Teaching shouldn’t be indoctrination

By Eric Onderwater

Major changes to the teacher education curriculum at UBC are in the works, according to an article in the Vancouver Sun, and the biggest changes will be completely focussed on social justice and diversity issues. As quoted, “social justice and diversity issues would get unprecedented attention in nearly every course offered by the University of B.C.’s education faculty.”

For example, UBC’s associate dean of education, Rita Irwin, was quoted as saying that, “If only one class deals with it, then teacher candidates can kind of set it aside. What we’re trying to say now is that you can’t set it aside. You have to understand that it infuses everything you’re doing.” The article mentions that even courses in mathematics may end up discussing class, gender, and race.

Let’s get one thing straight: the faculty of education is responsible for training elementary, middle, and secondary school teachers for schools in British Columbia, and it wants to brainwash our future teachers by “infusing” them with social justice and diversity. Bear in mind that UBC is responsible for training teachers on how to teach students, not what the teachers teach students. That is the domain of the Ministry of Education in Victoria.

To my mind, this is profoundly disturbing. The idea that my future children may have to spend 12 years listening to brainwashed teachers expounding on the glories of left-wing social theory is deeply unsettling.

Social justice is a leftist concept that arose like a phoenix from the ashes of academic Marxism. In reality, social justice is the big, bad old wolf of Marxism all dressed up as little red riding hood’s innocent grandma in bed. It seems so right and innocent, but in reality it is only concerned with the old failed ideas of the redistribution of income and the state-controlled society.

You have to give it to them, as their ability to resurrect old ideas from the ash heap of history really is remarkable — almost as remarkable as their complete failure to think of ideas that aren’t fused like a baby to the teat of Marxism.

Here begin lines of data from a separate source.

The interface (20 Al, 20 La, 16 Mg, 60 O and 16 Te atoms), relaxed in r2SCAN+rVV10:
132
Lattice="7.4361 0 0 0 7.8884 0 0 0 50.4" pbc="T T F"
Te 4.574 1.471 7.006
Te 0.86 6.427 7.009
Mg 7.114 0.871 7.727
Mg 3.399 7.025 7.729
Mg 3.771 2.609 9.392
Mg 0.056 5.284 9.389
Te 0.951 2.617 9.463
Te 4.671 5.275 9.46
Mg 0.02 1.315 11.739
Te 4.665 1.315 11.739
Te 0.947 6.574 11.739
Mg 3.738 6.574 11.739
Te 0.947 2.63 14.016
Mg 3.738 2.63 14.016
Mg 0.02 5.259 14.016
Te 4.665 5.259 14.016
Mg 0.02 1.315 16.293
Te 4.665 1.315 16.293
Te 0.947 6.574 16.293
Mg 3.738 6.574 16.293
Mg 3.73 2.641 18.542
Te 0.933 2.63 18.576
Te 4.632 5.279 18.596
Mg 7.425 5.254 18.552
Te 4.642 1.337 20.846
Te 0.911 6.565 20.804
Mg 0.014 1.317 20.865
Mg 3.697 6.597 20.898
Mg 3.386 3.08 22.565
Mg 7.42 5.258 23.095
Te 0.825 2.475 23.232
Te 4.598 5.398 23.218
O 0.673 5.923 24.708
La 0.783 7.858 25.872
O 2.796 2.924 26.411
O 6.242 2.917 26.425
La 0.805 4.254 26.364
O 2.876 7 26.44
O 6.102 7.042 26.452
La 4.511 1.021 26.642
La 4.512 4.954 26.651
O 6.516 4.905 28.249
O 0.784 7.071 28.159
Al 2.656 2.868 28.349
Al 6.364 2.87 28.347
O 2.497 4.896 28.256
Al 2.641 6.868 28.324
Al 6.364 6.874 28.329
O 2.875 0.957 28.438
O 0.793 2.768 28.357
O 4.508 3.104 28.396
O 6.138 0.961 28.454
O 4.502 6.647 28.477
La 0.787 0.932 30.163
O 2.641 2.951 30.223
O 6.374 2.961 30.222
La 0.786 4.869 30.209
O 2.558 6.839 30.202
O 6.448 6.836 30.204
La 4.504 0.937 30.295
La 4.506 4.865 30.257
O 2.649 0.941 32.097
O 6.367 0.941 32.097
O 0.787 2.913 32.096
Al 2.646 2.913 32.096
O 4.505 2.913 32.096
Al 6.364 2.913 32.096
O 2.649 4.886 32.097
O 6.367 4.886 32.097
O 0.787 6.857 32.096
Al 2.646 6.857 32.096
O 4.505 6.857 32.096
Al 6.364 6.857 32.096
La 0.788 0.941 33.971
La 4.506 0.941 33.971
O 2.645 2.913 33.971
O 6.363 2.913 33.971
La 0.788 4.886 33.971
La 4.506 4.886 33.971
O 2.645 6.857 33.971
O 6.363 6.857 33.971
O 2.649 0.941 35.845
O 6.367 0.941 35.845
O 0.787 2.913 35.845
Al 2.646 2.913 35.845
O 4.505 2.913 35.845
Al 6.364 2.913 35.845
O 2.649 4.886 35.845
O 6.367 4.886 35.845
O 0.787 6.857 35.845
Al 2.646 6.857 35.845
O 4.505 6.857 35.845
Al 6.364 6.857 35.845
La 0.788 0.941 37.719
La 4.506 0.941 37.719
O 2.645 2.913 37.719
O 6.363 2.913 37.719
La 0.788 4.886 37.719
La 4.506 4.886 37.719
O 2.645 6.857 37.719
O 6.363 6.857 37.719
O 0.786 6.857 39.41
O 6.336 0.967 39.539
O 2.674 4.857 39.537
O 2.666 0.955 39.625
O 0.787 2.911 39.635
Al 2.652 2.937 39.571
O 4.505 2.913 39.594
Al 6.358 2.887 39.571
O 6.35 4.87 39.625
Al 2.62 6.815 39.574
Al 6.389 6.896 39.574
O 4.504 6.856 39.72
O 2.368 6.731 41.405
O 6.641 6.98 41.404
La 0.85 0.998 41.486
La 4.444 1.014 41.484
O 2.696 2.943 41.503
O 6.311 2.879 41.5
La 0.726 4.827 41.482
La 4.568 4.807 41.488
O 4.505 6.858 43.011
Al 2.797 6.784 43.13
Al 6.212 6.927 43.131
O 6.595 5.198 43.248
O 2.405 0.619 43.256
O 6.455 0.823 43.344
Al 6.392 2.676 43.312
Al 2.617 3.15 43.314
O 2.555 5.002 43.346
O 0.786 2.913 43.372
O 4.504 2.913 43.43

The strained slab of Pm-3m LaAlO3(100) alone (20 Al, 20 La and 60 O atoms), relaxed in r2SCAN+rVV10:
100
Lattice="7.4361 0 0 0 7.8884 0 0 0 32" pbc="T T F"
O 0.777 7.741 6.7
La 0.779 5.887 7.713
La 0.779 1.504 8.185
O 2.756 2.896 8.225
O 6.237 2.895 8.225
O 2.948 6.684 8.298
O 6.046 6.683 8.298
La 4.497 0.836 8.522
La 4.497 4.764 8.5
O 0.779 6.687 9.973
O 2.528 0.917 10.096
O 6.465 0.917 10.096
O 4.496 2.737 10.205
Al 2.63 2.938 10.18
Al 6.363 2.937 10.181
O 0.778 3.008 10.23
Al 2.643 6.824 10.174
Al 6.35 6.824 10.174
O 2.837 4.853 10.292
O 6.157 4.853 10.292
O 4.497 7.036 10.369
La 0.779 0.938 12.048
La 0.779 4.879 12.006
O 2.53 6.863 12.046
O 6.463 6.863 12.045
La 4.497 0.956 12.103
O 2.649 2.855 12.063
O 6.344 2.855 12.064
La 4.497 4.868 12.134
O 2.641 0.926 13.937
O 6.359 0.926 13.937
O 0.778 2.898 13.937
Al 2.638 2.898 13.937
O 4.496 2.898 13.937
Al 6.356 2.898 13.937
O 2.641 4.871 13.937
O 6.359 4.871 13.937
O 0.778 6.842 13.937
Al 2.638 6.843 13.937
O 4.496 6.842 13.937
Al 6.356 6.843 13.937
La 0.779 0.927 15.811
La 4.497 0.927 15.811
O 2.637 2.898 15.811
O 6.355 2.898 15.811
La 0.779 4.871 15.811
La 4.497 4.871 15.811
O 2.637 6.843 15.811
O 6.355 6.843 15.811
O 2.641 0.926 17.686
O 6.359 0.926 17.686
O 0.778 2.898 17.686
Al 2.638 2.898 17.686
O 4.496 2.898 17.686
Al 6.356 2.898 17.686
O 2.641 4.871 17.686
O 6.359 4.871 17.686
O 0.778 6.842 17.686
Al 2.638 6.843 17.686
O 4.496 6.842 17.686
Al 6.356 6.843 17.686
La 0.779 0.927 19.56
La 4.497 0.927 19.56
O 2.637 2.898 19.56
O 6.355 2.898 19.56
La 0.779 4.871 19.56
La 4.497 4.871 19.56
O 2.637 6.843 19.56
O 6.355 6.843 19.56
O 0.777 6.842 21.25
O 6.328 0.952 21.38
Al 2.643 2.922 21.412
O 4.496 2.899 21.434
Al 6.35 2.872 21.411
O 2.665 4.842 21.378
Al 2.612 6.8 21.415
Al 6.381 6.881 21.415
O 2.657 0.94 21.465
O 0.778 2.896 21.476
O 6.341 4.856 21.466
O 4.495 6.841 21.561
O 2.36 6.716 23.246
O 6.632 6.966 23.245
La 0.842 0.983 23.327
La 4.436 0.999 23.325
O 2.687 2.928 23.344
O 6.302 2.864 23.341
La 0.717 4.812 23.323
La 4.559 4.793 23.328
O 4.496 6.843 24.852
Al 2.788 6.77 24.971
Al 6.204 6.912 24.972
O 2.397 0.604 25.096
O 6.586 5.183 25.089
O 6.447 0.809 25.184
Al 6.383 2.662 25.153
O 0.778 2.898 25.213
Al 2.608 3.135 25.155
O 2.547 4.987 25.187
O 4.496 2.898 25.27

The interface (20 Al, 20 La, 16 Mg, 60 O and 16 Te atoms), relaxed in r2SCAN+rVV10:
132
Lattice="7.4361 0 0 0 7.8884 0 0 0 50.4" pbc="T T F"
Te 4.574 1.471 6.944
Te 0.86 6.427 6.947
Mg 7.114 0.871 7.665
Mg 3.399 7.025 7.667
Mg 3.771 2.609 9.33
Mg 0.056 5.284 9.328
Te 0.951 2.617 9.401
Te 4.671 5.275 9.398
Mg 0.02 1.315 11.677
Te 4.665 1.315 11.677
Te 0.947 6.574 11.677
Mg 3.738 6.574 11.677
Te 0.947 2.63 13.954
Mg 3.738 2.63 13.954
Mg 0.02 5.259 13.954
Te 4.665 5.259 13.954
Mg 0.02 1.315 16.232
Te 4.665 1.315 16.232
Te 0.947 6.574 16.232
Mg 3.738 6.574 16.232
Te 0.974 2.589 18.479
Mg 3.771 2.684 18.497
Te 4.71 5.316 18.497
Mg 0.092 5.249 18.595
Mg 7.418 0.954 20.511
Mg 3.631 6.792 20.609
Te 4.701 1.452 20.831
Te 0.96 6.344 21.008
Te 0.989 2.459 22.584
Te 4.896 5.491 22.727
Mg 3.582 3.114 22.826
Mg 7.343 4.646 23.799
O 3.522 2.585 24.844
O 6.426 3.367 25.035
Al 1.734 2.279 25.094
O 7.11 6.289 25.072
Al 5.239 6.641 25.128
O 1.531 4.535 25.217
Al 5.172 2.247 25.338
Al 1.546 6.457 25.315
O 1.509 0.461 25.409
O 5.373 0.517 25.397
O 3.392 6.471 25.463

Now, even the supposedly apolitical faculty of teacher education has been fooled into thinking that “social justice” is apolitical and morally responsible. Never have I heard of a political or societal issue that was so important that it even had to be taught in a math class. In my elementary math classes, we actually talked about numbers.

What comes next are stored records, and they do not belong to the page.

Relaxed structures: I-42d CuInS2(101) on P63/mmc WS2(0001)

2 cells of CuInS2(101) on 8 of WS2(0001), with [010] along [1-100]; the film is strained by +2.3% and −0.2% in the plane and −0.8% along its normal. The learned potential PET-MAD placed the film on the substrate, for up to three pairs of terminations. DFT then relaxed up to 6 Å on each side of the interface, with the rest of the substrate held and the rest of the film rigid, and the same atoms of each slab alone.

The interface (20 Cu, 20 In, 104 S and 32 W atoms), relaxed in r2SCAN+rVV10:
176
Lattice="0 5.4861 0 -12.6696 0 0 0 0 61.44" pbc="T T F"
S -11.085 0.913 6.891
S -7.917 0.913 6.891
S -4.75 0.913 6.891
S -1.583 0.913 6.891
S -9.501 3.656 6.891
S -6.334 3.656 6.891
S -3.166 3.656 6.891
S 0.001 3.656 6.891
W -9.503 1.827 8.452
W -6.335 1.827 8.452
W -3.168 1.827 8.452
W 0 1.827 8.452
W -11.086 4.57 8.452
W -7.919 4.57 8.452
W -4.752 4.57 8.452
W -1.584 4.57 8.452
S -11.086 0.914 10.014
S -7.918 0.914 10.014
S -4.751 0.914 10.014
S -1.584 0.914 10.014
S -9.502 3.657 10.014
S -6.335 3.657 10.014
S -3.167 3.657 10.014
S 0 3.657 10.014
S -9.502 1.829 13.067
S -6.335 1.829 13.067
S -3.167 1.829 13.067
S 0 1.829 13.067
S -11.086 4.572 13.067
S -7.918 4.572 13.067
S -4.751 4.572 13.067
S -1.584 4.572 13.067
W -11.086 0.914 14.629
W -7.918 0.914 14.629
W -4.751 0.914 14.629
W -1.584 0.914 14.629
W -9.502 3.657 14.629
W -6.335 3.657 14.629
W -3.167 3.657 14.629
W 0 3.657 14.629
S -9.502 1.829 16.191
S -6.335 1.829 16.191
S -3.167 1.829 16.191
S 0 1.829 16.191
S -11.086 4.572 16.191
S -7.918 4.572 16.191
S -4.751 4.572 16.191
S -1.584 4.572 16.191
S -11.086 0.914 19.277
S -7.918 0.914 19.277
S -4.751 0.914 19.277
S -1.584 0.914 19.277
S -9.502 3.657 19.277
S -6.335 3.657 19.277
S -3.167 3.657 19.277
S 0 3.657 19.277
W -9.502 1.829 20.838
W -6.335 1.829 20.838
W -3.167 1.829 20.838
W 0 1.829 20.838
W -11.086 4.572 20.838
W -7.918 4.572 20.838
W -4.751 4.572 20.838
W -1.584 4.572 20.838
S -11.086 0.914 22.4
S -7.918 0.914 22.4
S -4.751 0.914 22.4
S -1.584 0.914 22.4
S -9.502 3.657 22.4
S -6.335 3.657 22.4
S -3.167 3.657 22.4
S 0 3.657 22.4
S -3.176 1.834 25.446
S -1.588 4.568 25.445
S -12.654 1.822 25.452
S -9.496 1.819 25.49
S -6.348 1.829 25.484
S -11.086 4.561 25.485
S -7.938 4.575 25.48
S -4.762 4.582 25.456
W -11.088 0.904 27.039
W -4.743 0.921 27.026
W -1.586 0.92 27
W -0.016 3.647 27.023
W -6.337 3.67 27.026
W -3.176 3.661 27.012
W -7.92 0.909 27.064
W -9.512 3.642 27.05
S -9.511 1.815 28.626
S -3.156 1.835 28.585
S -0.007 1.812 28.572
S -6.299 1.859 28.609
S -7.926 4.544 28.586
S -11.13 4.555 28.636
S -4.747 4.58 28.592
S -1.603 4.591 28.557
Cu -11.907 4.468 30.856
Cu -5.914 1.848 30.962
S -0.989 3.161 31.202
S -7.441 0.331 31.302
S -10.999 0.391 32.32
S -4.666 3.118 32.268
Cu -2.652 4.124 32.286
Cu -9.014 1.409 32.395
In -0.32 1.761 33.052
In -6.625 4.488 33.122
S -2.185 0.236 33.751
S -8.514 2.999 33.819
In -4.091 1.732 34.309
In -10.45 4.468 34.334
S -6.002 0.362 35.109
S -12.365 3.082 35.087
Cu -7.835 1.674 35.577
Cu -1.507 4.437 35.553
S -9.734 0.509 36.163
S -3.399 3.252 36.163
Cu -11.63 1.695 36.777
Cu -5.295 4.439 36.777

But, who am I to talk? I’m just a relic of those terrible, evil days of inequality when the big, bad beast of capitalism ruled the earth, running roughshod over the dreams and rights of anyone other than the American white male. We know better today though, right?

The goals of social justice are reasonable and relatively good things for society to pursue. The problem comes with the solution to these problems. The solution, invariably, is government control, government programs, government activism, government whatever; the solution is always built on the idea that the state is the solution to all society’s problems. Thus, the left returns to Marxism and state control.

My point is this: regardless of its merits, social justice is a political and ideological issue, not something into which we should be indoctrinating all teachers or elementary school students. Keep it out of the classroom. Nobody should have to be infused with social justice and diversity.